Wood floor sanding and refinishing work is one of the most challenging and trickiest, sometimes even for experienced and knowledgeable professionals and contractors. There are many things that have to be considered before starting such a project and the main problems don’t come when something wrong happens, but when something wrong happens and we don’t know how to deal with it. Mistakes are something that everyone faces in their job at some point and because of that previous experience and knowledge are important.
Today we will talk about a common sanding mistake – dreaded swirl marks that appear because of poorly done wood floor sanding job that appears when the finish and stain are already applied… or when is way too late and all the job has to be re-done.
Why swirl marks happen? Here are some of the most common mistakes that cause them:
- Too aggressive of a grit – Using too aggressive of grit means that you take the risk of deep gouges or scratches appearing that are quite noticeable. The same issue can happen when the proper grit sequence is not followed.
- Screening too fast – Sanding, buffing and screening are a delicate job that requires attention to detail, although it looks like a raw and messy job.
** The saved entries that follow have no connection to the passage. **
Formula & System & Theory & Remark & net per-cycle Ru growth at 100 °C [atoms/nm²] \\
\hline
thermal ALD of Ru on Ru(0001) from Ru(dmpd)2, then O3, then H2 & doses: 10 Pa for 2 s then 100 Pa for 10 s then 100 Pa for 10 s, with 5 s purges, dmpd: 2,4-dimethylpentadienyl & a mean-field microkinetic model on r2SCAN+rVV10//rev-vdW-DF2 (worse than guessing on published processes) & this model missed its lab check; the model has no sink for the precursor's carbon, so any that stays limits growth; no growth of Ru, with solid RuO2 favoured; that may be false, as this functional puts deposition too far uphill & 0.00 \\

Calculated properties

With r²SCAN, we obtain for barium tellurate [I4_1/a, No. 88] a calculated direct band gap of 3.42 eV and a bandgap calculated with spin–orbit coupling (SOC) of 3.42 eV.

formula & symmetry & method & E_hull [meV atom⁻¹] & mass density [g/cm^3] & experiment \\
\hline
V3O7 & C2/c & r2SCAN+U & 1 & 3.59 & density = 3.61 g/cm³ \\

PET-OMAD-S (machine-learned potential) predicts that Cl4HgPbTl2 (C2/m, #12) (remark: without LO-TO splitting) has a highest Γ-point phonon frequency of 192 1/cm.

cubic Ca2HfZrO6 (Fm-3m), at the lattice parameters of Sr2HfZrO6 by LAK -> calculated band gap 4.21 eV
cubic Mg3Sb2 (Pn-3m) by WC -> calculated band gap 0.38 eV; vs experiment: Mg3Sb2 (α, P-3m1): band gap = 0.82 eV (298 K)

DFT results

Compound	Space group	Functional	Lowest zone-center optical phonon frequency (negative if imaginary) [cm-1]
tetragonal RbH₈GaN₄	P4/n	SevenNet-l3i5+D3(BJ) (machine-learned potential)	36.66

DFT results

crystal & space group & case & method & result & measured \\
\hline
cubic LiCu3TiS4 & P-43m, #215 & based on the r2SCAN crystal structure & DD-r2SCANH with spin-orbit coupling & calculated band gap 2.76 eV & band gap = 2.23 eV (powder, diffuse reflectance) \\
orthorhombic CaSiN2 & - & based on the r2SCAN crystal structure & G0W0 and the Bethe-Salpeter equation, for the lowest exciton, which may be dark or indirect & calculated Eg^opt 4.91 eV & optical gap = 4.5 eV (at an unstated temperature, by diffuse reflectance) \\
o-Fe7C3 & Pnma, #62 & - & PBE+D3 & volume 8.8 Å^3/atom & volume = 9.31 Å³/atom (diffraction) \\
orthorhombic CaCl2 & Pnnm, #58 & - & B3LYP & volume 29.7 Å^3/atom & volume = 28.09 Å³/atom (diffraction) \\
hcp Zr & - & - & HSEsol & elastic stiffness coefficient c33 187 GPa; elastic stiffness coefficient c44 45.6 GPa; elastic stiffness coefficient c66 55.7 GPa & C33 = 164.8 GPa (hcp, single crystal, 298 K), C44 = 32 GPa (single crystal, ultrasonic), C66 = 35.3 GPa (α, single crystal, 298 K) \\
yttrium aluminum garnet (Y3Al5O12) & - & - & MS2 & bulk modulus 185 GPa & bulk modulus = 180.3 GPa (garnet) \\
monoclinic InCl3 & C2/m, #12 & - & PET-MAD (a learned potential that was trained on r2SCAN), at its own relaxed structure and not DFT's & volume 27.7 Å^3/atom & - \\
TlTaS3 & Pnma & - & r2SCAN+D3 & calculated band gap 0.58 eV & optical gap = 0.78 eV (at an unstated temperature) \\
andradite (Ca3Fe2Si3O12) & - & - & r²SCAN & calculated minimum direct energy gap 2.02 eV & - \\
cubic EuOs4Sb12 & Im-3, #204 & - & PBE+D3 & longitudinal sound velocity 4.23 km/s; shear wave velocity 2.26 km/s; θD 258 K & Debye temperature = 304 K (filled skutterudite, single crystal, calorimetric, with separate Einstein mode) \\
orthorhombic PbCuAsS3 & Pmn2_1, #31 & - & revTPSS & calculated minimum direct energy gap 0.81 eV & band gap = 1.33 eV (295 K) \\
jeppeite (K2Ti6O13) & - & - & HSE06+D3 & cell parameter a 15.420 Å; lattice parameter b 3.756 Å; lattice parameter c 9.038 Å; unit cell parameter beta 99.69 deg & - \\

Going too fast means that you do not allow the machine and sandpaper to do their job properly.
- Debris under the screen – As we have mentioned many times, the floor has to be completely clean before starting with the sanding project. Otherwise, the debris can be pushed around by the buffer and create dramatic swirl marks or scratches. Otherwise, the debris can clog the sander and once again cause ineffective sanding.
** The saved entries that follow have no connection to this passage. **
compound & symmetry & method & remark & net spin moment [μB/atom] \\
\hline
Ba4W3O12 & R-3m, No. 166 & r2SCAN & - & 0.00 \\
ZnCr2O4 & Fd-3m, No. 227 & r2SCAN & - & 0.00 \\
alpha-Li2IrO3 & C2/m & r2SCAN & - & 0.00 \\
CaMnO3 & R-3c, No. 167 & r2SCAN+U & - & 0.00 \\
SrAlSnN3 & Pmc2_1, No. 26 & HSE06 & - & 0.00 \\
Na3PtO4 & I4/m & r2SCAN & - & 0.00 \\
Hf2WC3 & Immm, No. 71 & r2SCAN & - & 0.00 \\
YAgS2 & Pnma & r2SCAN & - & 0.00 \\
MgGa2SnN4 & I-42m, No. 121 & HSE06 & - & 0.00 \\
ordered In0.75Ga0.25N & I-42m, No. 121 & r2SCAN+rVV10 & - & 0.00 \\
Ba3AgIO7 & Cmcm, No. 63 & r2SCAN & - & 0.00 \\
FePt4Ga3 & R3, No. 146 & r2SCAN & - & 0.00 \\
Cu16TcB15S32 & P-4, No. 81 & r2SCANh & - & 0.00 \\
BaCu2Se2 & I4/mmm, No. 139 & r2SCAN & - & 0.00 \\
RuAl2 & I4/mmm, No. 139 & r2SCAN & - & 0.00 \\
SnSbF5 & Cc, No. 9 & r2SCAN & - & 0.00 \\
Si24O48(O2) & P4/mmm, No. 123 & r2SCAN & the magnetic order is undecided & 0.01 \\
RhIrB2 & C2/m, No. 12 & r2SCAN & - & 0.00 \\
Zr3N4 & R-3m & PBEsol & - & 0.00 \\
NiPtBi2 & P-3m1 & r2SCAN+rVV10 & - & 0.00 \\
ZnGa2GeN4 & P-42m & r2SCAN & - & 0.00 \\
CoNi2 & P-3m1, No. 164 & r2SCAN & - & 1.10 \\
ZnBe3Te4 & P-43m, No. 215 & r2SCAN & - & 0.00 \\
Ba2SrLa5Ga12 & Pmm2, No. 25 & r2SCAN+rVV10 & - & 0.00 \\
CsLiAl4Sb2Te4 & P1, No. 1 & optB86b-vdW & - & 0.00 \\
LaZr35 & P6/mmm & r2SCAN & - & 0.00 \\
Si39C41 & Pm, No. 6 & HSE06 & - & 0.00 \\
CdSiP2 & I-42d, No. 122 & HSE06 & - & 0.00 \\
Sr6Mn2TiGe3O18 & P-3m1 & r2SCAN & - & 0.00 \\
NiO2 & Pnnm, No. 58 & r2SCAN & - & 0.00 \\
Si9O2N6 & P2_1, No. 4 & r2SCAN & - & 0.00 \\
RhIrPt & P4/nmm, No. 129 & r2SCAN & - & 0.00 \\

- The machine is not balanced – When the buffer is not balanced, it will lean to one side and sandpaper can create a gouge mark.
- The finish is not dry enough to be screened – Who has told you that sanding and refinishing are a quick job? Waiting is required in many steps of the process for perfect final results. For example, the finish has to be completely dry before starting with screening. Waiting two to three hours between coats is normally enough.
- Floor is not even – If the surface of the floor is not even, then the buffer won’t perform properly and when it runs over highs and low, it will create a different scratch pattern.
- Finish is not clean – If there is any debris left in the end, you will suffer the same effect, when the floor is not completely clean before starting with the initial sanding process.
How to prevent swirl marks?
- Know what the appropriate sanding pad or screen is for each situation and each step of the sanding process.
- Work and move slow and steady.
- Make sure the buffer is steady and not leaning on one side.
- Clock the buffer. Run the buffer parallel to the grain.
- Vacuum and clean perfectly, when starting and also in between the stages.
- Do not use damaged screens and paper.